Lightning owner Jeff Vinik's companies propose to build the hotel at the corner of S Florida Avenue and Old Water Street in Tampa.
Lightning owner Jeff Vinik's companies propose to build the hotel at the corner of S Florida Avenue and Old Water Street in Tampa.
Published Sept. 12, 2014

TAMPA — The first in what is expected to be a series of projects to create an entertainment district around the Amalie Arena cleared an early hurdle Thursday night.

The City Council voted 6-0, with Mary Mulhern absent, to give initial approval to a 400-room hotel proposed by Tampa Bay Lightning owner Jeff Vinik.

The rezoning, which comes up for a second hearing and a final vote Oct. 2, is expected to allow Vinik and his partners to move ahead, pick a hotel operator, then develop more detailed plans for a 2.8-acre parking lot just west of the arena.

"We greatly appreciate the vote of support this evening from City Council, and we are excited to move on to the next phase with regards to the west lot," Lightning spokesman Bill Wickett said after the vote. At this point, he said discussions about what companies might be in the running to put their brand on the hotel are premature.

Normally, Tampa's land development code limits the height of buildings in the central business district to 120 feet unless the zoning includes a detailed site plan. At 325 feet, about 25 floors, Vinik's hotel would be a foot shorter than the neighboring Tampa Marriott Waterside Hotel & Marina, which has 27 floors and 719 rooms.

Vinik's companies propose to build the hotel at the corner of S Florida Avenue and Old Water Street. Vinik acquired the lot in 2010 when he bought the Tampa Bay Lightning, and he has since amassed 24 acres around the arena, plus the Channelside Bay Plaza shopping center. He has said he will soon unveil a master plan for his holdings.

Plans on file with the city call for the 770,000-square-foot building to have 50 apartments or condominiums on its top floors, up to 170,000 square feet of meeting space below and 45,000 square feet of shopping, restaurants or offices on the ground floor. Conceptual drawings show sidewalk cafes and an elevated, covered walkway leading to the arena.

"We have a grand vision for this site as a high-end development to both serve as a true centerpiece for this district and to raise the bar for the district," said Trammell Crow Co. executive Robert Abberger, who spoke for Vinik's development team at the meeting.

The council agreed to waive 11 different land development rules. For example, city code typically requires developers to keep some trees, but the proposed site plan would remove all of them. The hotel seeks to have fewer loading bays than rules call for.

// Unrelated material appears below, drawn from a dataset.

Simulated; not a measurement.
{"formula": "K2FeCl5·H2O", "space_group": "Pnma", "property": "infrared spectrum", "method": {"name": "r²SCAN+U (U = 2.5 eV on Fe), from the harmonic vibrations at Γ and the Born charges, with those charges from Berry phases, and with the electronic permittivity in HSE06", "program": "dft", "known_error": "In our tests of r²SCAN on 200 measured infrared and Raman lines of 41 crystals, half of the frequencies were within 1.6% and nine in ten within 7%, soft ones worst, but no intensity was compared with a measurement; none of those tests was on a magnet."}, "notes": ["In our tests HSE06's electronic permittivity was 5% below the measured one in MnO, and 7 to 25% below PBEsol+U's in four oxides.", "By symmetry, the optical modes are 19Ag + 14B1g + 19B2g + 14B3g, seen in Raman spectra alone; 18B1u + 13B2u + 18B3u, seen in infrared spectra alone; and 14Au, seen in neither.", "Only a few kinds of bond are examined in naming a mode's motion, so it may also stretch others.", "The lines are at their harmonic, transverse frequencies. Stability away from Γ wasn't calculated. Intensities are areas, averaged over directions and for a mole of the formula as it's written. A relative one has the largest as 100, and is null where symmetry forbids the line. Brackets give the direction of the field that is absorbed. Only the main shares of the kinetic energy are given.", "Harmonic stretches of bonds to H lie several per cent above the real ones.", "The remaining notes are on the crystal's structure and ground state.", "In our tests on five chlorides and bromides, the gap in r²SCAN with a U was up to 1.5 eV too narrow.", "r²SCAN+U can choose the wrong magnetic order, or give one to a crystal that really has none."], "values": {"infrared_active_lines": 49, "strongest_line_cm-1": 3492, "its_intensity_km_per_mol": 3042, "total_intensity_km_per_mol": 6569, "highest_polar_longitudinal_frequency_cm-1": 3524, "lines": [{"frequency_cm-1": 33, "symmetry": "B3g", "relative_intensity": null, "raman_active": true, "kinetic_energy": "Cl 78%, K 21%"}, {"frequency_cm-1": 33, "symmetry": "B1g", "relative_intensity": null, "raman_active": true, "kinetic_energy": "Cl 88%"}, {"frequency_cm-1": 43, "symmetry": "Ag", "relative_intensity": null, "raman_active": true, "kinetic_energy": "Cl 49%, K 37%"}, {"frequency_cm-1": 45, "symmetry": "B3u (∥ a)", "relative_intensity": 0, "raman_active": false, "kinetic_energy": "Cl 58%, Fe 24%"}, {"frequency_cm-1": 48, "symmetry": "Au", "relative_intensity": null, "raman_active": false, "kinetic_energy": "Cl 51%, Fe 23%, K 18%"}, {"frequency_cm-1": 54, "symmetry": "Ag", "relative_intensity": null, "raman_active": true, "kinetic_energy": "Cl 56%, Fe 17%, K 16%"}, {"frequency_cm-1": 55, "symmetry": "B2g", "relative_intensity": null, "raman_active": true, "kinetic_energy": "Cl 59%, K 18%"}, {"frequency_cm-1": 55, "symmetry": "Au", "relative_intensity": null, "raman_active": false, "kinetic_energy": "Cl 96%"}, {"frequency_cm-1": 59, "symmetry": "B1u (∥ c)", "relative_intensity": 0, "raman_active": false, "kinetic_energy": "Cl 67%, K 21%"}, {"frequency_cm-1": 60, "symmetry": "B3g", "relative_intensity": null, "raman_active": true, "kinetic_energy": "K 54%, Cl 33%"}, {"frequency_cm-1": 62, "symmetry": "B2g", "relative_intensity": null, "raman_active": true, "kinetic_energy": "Cl 74%"}, {"frequency_cm-1": 62, "symmetry": "Au", "relative_intensity": null, "raman_active": false, "kinetic_energy": "K 96%"}, {"frequency_cm-1": 64, "symmetry": "B3u (∥ a)", "relative_intensity": 2, "raman_active": false, "kinetic_energy": "Cl 49%, K 44%"}, {"frequency_cm-1": 64, "symmetry": "B2u (∥ b)", "relative_intensity": 0, "raman_active": false, "kinetic_energy": "K 94%"}, {"frequency_cm-1": 65, "symmetry": "B2u (∥ b)", "relative_intensity": 0, "raman_active": false, "kinetic_energy": "Cl 97%"}, {"frequency_cm-1": 65, "symmetry": "B1u (∥ c)", "relative_intensity": 0, "raman_active": false, "kinetic_energy": "Cl 63%, Fe 25%"}, {"frequency_cm-1": 65, "symmetry": "B1g", "relative_intensity": null, "raman_active": true, "kinetic_energy": "K 94%"}, {"frequency_cm-1": 71, "symmetry": "B3g", "relative_intensity": null, "raman_active": true, "kinetic_energy": "Cl 61%, K 35%"}, {"frequency_cm-1": 76, "symmetry": "B1g", "relative_intensity": null, "raman_active": true, "kinetic_energy": "Cl 68%, K 23%"}, {"frequency_cm-1": 79, "symmetry": "Ag", "relative_intensity": null, "raman_active": true, "kinetic_energy": "K 62%, Cl 31%"}, {"frequency_cm-1": 79, "symmetry": "B2g", "relative_intensity": null, "raman_active": true, "kinetic_energy": "Cl 52%, Fe 28%, K 15%"}, {"frequency_cm-1": 80, "symmetry": "Ag", "relative_intensity": null, "raman_active": true, "kinetic_energy": "Cl 42%, K 40%"}, {"frequency_cm-1": 80, "symmetry": "B2u (∥ b)", "relative_intensity": 0, "raman_active": false, "kinetic_energy": "K 56%, Cl 31%"}, {"frequency_cm-1": 80, "symmetry": "B3g", "relative_intensity": null, "raman_active": true, "kinetic_energy": "K 52%, Cl 39%"}, {"frequency_cm-1": 82, "symmetry": "B3u (∥ a)", "relative_intensity": 0, "raman_active": false, "kinetic_energy": "Cl 66%, K 30%"}, {"frequency_cm-1": 82, "symmetry": "Au", "relative_intensity": null, "raman_active": false, "kinetic_energy": "K 63%, Cl 32%"}, {"frequency_cm-1": 83, "symmetry": "B1u (∥ c)", "relative_intensity": 0, "raman_active": false, "kinetic_energy": "K 72%, Cl 23%"}, {"frequency_cm-1": 86, "symmetry": "Au", "relative_intensity": null, "raman_active": false, "kinetic_energy": "K 64%, Cl 29%"}, {"frequency_cm-1": 86, "symmetry": "B1g", "relative_intensity": null, "raman_active": true, "kinetic_energy": "K 68%, Cl 25%"}, {"frequency_cm-1": 86, "symmetry": "B2u (∥ b)", "relative_intensity": 0, "raman_active": false, "kinetic_energy": "K 50%, Cl 50%"}, {"frequency_cm-1": 89, "symmetry": "B2g", "relative_intensity": null, "raman_active": true, "kinetic_energy": "K 76%, Cl 16%"}, {"frequency_cm-1": 90, "symmetry": "B1u (∥ c)", "relative_intensity": 0, "raman_active": false, "kinetic_energy": "K 59%, Cl 35%"}, {"frequency_cm-1": 93, "symmetry": "B1g", "relative_intensity": null, "raman_active": true, "kinetic_energy": "Cl 61%, Fe 22%, K 17%"}, {"frequency_cm-1": 94, "symmetry": "B3g", "relative_intensity": null, "raman_active": true, "kinetic_energy": "K 62%, Cl 33%"}, {"frequency_cm-1": 95, "symmetry": "B3u (∥ a)", "relative_intensity": 0, "raman_active": false, "kinetic_energy": "K 52%, Cl 41%"}, {"frequency_cm-1": 96, "symmetry": "Ag", "relative_intensity": null, "raman_active": true, "kinetic_energy": "K 54%, Cl 40%"}, {"frequency_cm-1": 96, "symmetry": "B2g", "relative_intensity": null, "raman_active": true, "kinetic_energy": "K 78%, Cl 17%"}, {"frequency_cm-1": 100, "symmetry": "B1g", "relative_intensity": null, "raman_active": true, "kinetic_energy": "K 79%, Cl 17%"}, {"frequency_cm-1": 102, "symmetry": "B1u (∥ c)", "relative_intensity": 2, "raman_active": false, "kinetic_energy": "K 62%, Cl 35%"}, {"frequency_cm-1": 102, "symmetry":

Vinik is also seeking a 20 percent reduction in the amount of parking the project would be required to have. City rules require the hotel to have 273 parking spaces, but he wants a total of 219. A few dozen of those would be at ground level under the building. But most would be inside the city's South Regional Parking Garage, which is immediately north of the hotel site and would be secured by a long-term lease.

"That's the biggest concern that I have," council member Lisa Montelione said of the various requests to waive the rules. "We don't know what the final product is really going to be. We're giving you as much flexibility as one could possibly give."

"Our goal is to utilize as few of these waivers as possible," Abberger said. Some are not unprecedented, he said. For example, he said the Marriott Waterside has a similar waiver on the number of truck bays it has. Having options in design will help create a project that works for both Vinik and the hotel operator, he said, and the goal is to create a showpiece that will stimulate further development nearby.

"The trees, we're not going to have a barren site. We're going to have a grand, lush site," he said. "With regard to the setbacks, we don't know exactly where the footprint is going to be. It's going to shift north or south based upon how we finalize that grand retail main street."